When your father is the Witchfinder General, busy searching for witches in 17th-century England, the voice of reason might seem faint. Luckily for Jennet Stearne, her Aunt Isobel is an advocate of the newfangled scientific method and is having increasing difficulty believing that witches actually exist. Aunt Isobel’s skepticism soon draws the attention of Jennet’s father. He promptly declares Aunt Isobel a witch, which sets off an episodic adventure that finds Jennet transported to the American colonies in the heat of the Salem witch trials. She falls in with an Indian tribe, a postmaster, and Benjamin Franklin, all the while doing her best to uphold the banner of rationality. The strangest part of all? Jennet’s story is narrated by a book, Newton’s Principia Mathematica.

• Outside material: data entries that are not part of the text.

Simulation summary

DFT-HSE06 run on CaPdLiZn in R3m finished: atomic volume = 21 Å³/atom
DFT-r2SCAN run on FrCsTiCl6 in F-43m finished: highest Γ-point phonon frequency of the simulation cell = 322.8 1/cm, Fr2TiCl6–Cs2TiCl6 mixing energy (Fm-3m endmembers as reference) = 0.744 meV atom⁻¹
DFT-PBEsol run on ZrPtSi in Pnma finished: Voigt–Reuss–Hill shear modulus = 110.3 GPa, E_Hill = 279.6 GPa, Poisson's ratio (Voigt–Reuss–Hill average) = 0.267, isotropic aggregate VP = 5.663 km s⁻¹, vt (polycrystal) = 3.192 km s⁻¹, Debye temperature derived from elastic moduli = 418.9 K
optB88-vdW run on In3Ga3Sb2P4 in Cm finished: theoretical E_gap = 0.0 eV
r2SCAN+rVV10 predicts that the band of the twist of CH2 bonded to C and N (mixed with the wag of CH2 bonded to C and N; the higher in wavenumber of 2 such; 3 modes per cell) at the reacting site after the step Hf(NEtMe)4 → Hf(NEtMe)3* + NEtMe* on clean β-Si3N4(0001) surface (1.5 nm² surface cell) (remark: such values missed their lab check in r2SCAN+rVV10; the product may have lower forms) has an ω_harm (intensity-weighted mean) of 1336 cm-1 and a vibrational wavenumber in the harmonic approximation with hydrogen exchanged for deuterium of 1065 cm-1.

DFT results

With SevenNet-0 (machine-learned potential), we obtain for the (100) surface of BiCuSeO (P4/nmm) (7.8 Å film) a surface energy γ of 0.3 J/m².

AM05 run on hexagonal Mo3Cr3ZrP4 in P-6m2, No. 187 (remark: doubtful: it includes the strain energy of another functional's geometry) finished: E_mix (ref. ZrCr6P4 and ZrMo6P4, both P-6m2) = 63.51 meV/atom
AM05 run on orthorhombic Mo5CrZrP4 in Amm2, No. 38 (remark: doubtful: it includes the strain energy of another functional's geometry) finished: E_mix (ref. ZrCr6P4 and ZrMo6P4, both P-6m2) = 19.88 meV/atom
compound; space group; functional; result
Ba3Cu2Cd2Sb4; P-3m1; r²SCAN+rVV10; "electron occupation of the 5p subshell per barium atom 6.0; occupied Ba 5p band center relative to the valence band maximum -13.96 eV; electron occupation of the 3d subshell per copper atom 9.9; occupied Cu 3d band center relative to the valence band maximum -2.84 eV; electron occupation of the 4d subshell per cadmium atom 10; occupied Cd 4d band center relative to the valence band maximum -9.35 eV"
Rb3H2I3; P-1; r²SCAN+rVV10; "electron occupation of the 4p subshell per rubidium atom 6.0; occupied Rb 4p band center relative to the valence band maximum -10.00 eV; electron occupation of the 1s subshell per hydrogen atom 1.0; occupied H 1s band center relative to the valence band maximum -5.72 eV; electron occupation of the 5p subshell per iodine atom 5.7; occupied I 5p band center relative to the valence band maximum -0.74 eV"
CaY2Cu6; P6/mmm; r²SCAN; "electron occupation of the 4d subshell per yttrium atom 2.2; yttrium 4d band centre (filled states only, Fermi level at zero) -2.38 eV; electron occupation of the 3d subshell per copper atom 9.8; copper 3d band centre (filled states only, Fermi level at zero) -3.18 eV"
Sc3FeC3; Cmcm; r²SCAN; "electron occupation of the 3d subshell per scandium atom 1.8; electron occupation of the 3d subshell per iron atom 6.6; iron 3d band centre (filled states only, Fermi level at zero) -3.26 eV; electron occupation of the 2p subshell per carbon atom 3.4; carbon 2p band centre (filled states only, Fermi level at zero) -2.90 eV"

Morrow. 544 pages. $25.95. ISBN: 0060821795
"While it may read like a collaboration between Charles Dickens and Henry Fielding, there is at least one stylistic affectation and plenty of modern-day musing about advanced sciences to suggest strong influence from writers like William Gibson or cutting-edge scientists such as David Duetch and Wolfgang Ketterle. … Morrow’s morality tale couldn’t be better timed, considering events in today’s world." Dorman T. Shindler
"The Last Witchfinder flies us back to that thrilling period when scientific rationalism was dropped into the great cauldron of intellectual history, boiling with prejudice, tradition, piety and fear. The result is a fantastical story mixed so cunningly with real-life details that your vision of America’s past may never awaken from Morrow’s spell." Ron Charles
New York Times
"Here are storytelling, showmanship, and provocative book-club bait (try finding another recent novel that rivals this one for erudite talking points), all rolled into one inventive feat." Janet Maslin
"Morrow uses Jennet’s life span to describe a time when revolutionary ideas about freedom and nature were clashing with ancient beliefs about God and man’s place on Earth. … Morrow injects humor and detail, but to enjoy this novel, you need a real appetite for the history of science." Carol Memmott
Dallas Morning News
"The Last Witchfinder is a novel, not a treatise or an episode of Mr. Science. It is narrated by a talking contrivance and is motivated not by characters’ needs but by Principia’s somewhat abstract crusade against the murderous application of religious faith." Jerome Weeks
The Last Witchfinder proves to be an entertaining inquiry into a pivotal moment in 17th-century English and American history. After Morrow’s Godhead Trilogy (Towing Jehovah, Blameless in Abaddon, and The Eternal Footman) chronicled the difficult task of putting the great deity to rest, enlisting Newton’s treatise as a narrator seems like child’s play. The author labored nine years on The Last Witchfinder, and critics agree that it was time well spent. Navigating the very narrow path through scholarship and entertainment, Morrow wears his erudition "audaciously well" (New York Times) while creating a main character so vivid that The Washington Post wonders where her grave is. James Morrow has borne the speculative-fiction mantle for some time now, but many reviewers feel this book, even with its scientific focus, might be the author’s ticket to the mainstream best seller lists.
Also by the Author
Towing Jehovah (1994): In this comic odyssey, an unemployed oil tanker captain responsible for a major oil spill is asked to reassume command of his ship for a special mission. God has died, and his/her two-mile-long body needs to be towed to an Arctic cave for burial. Such a journey turns out to be quite complicated.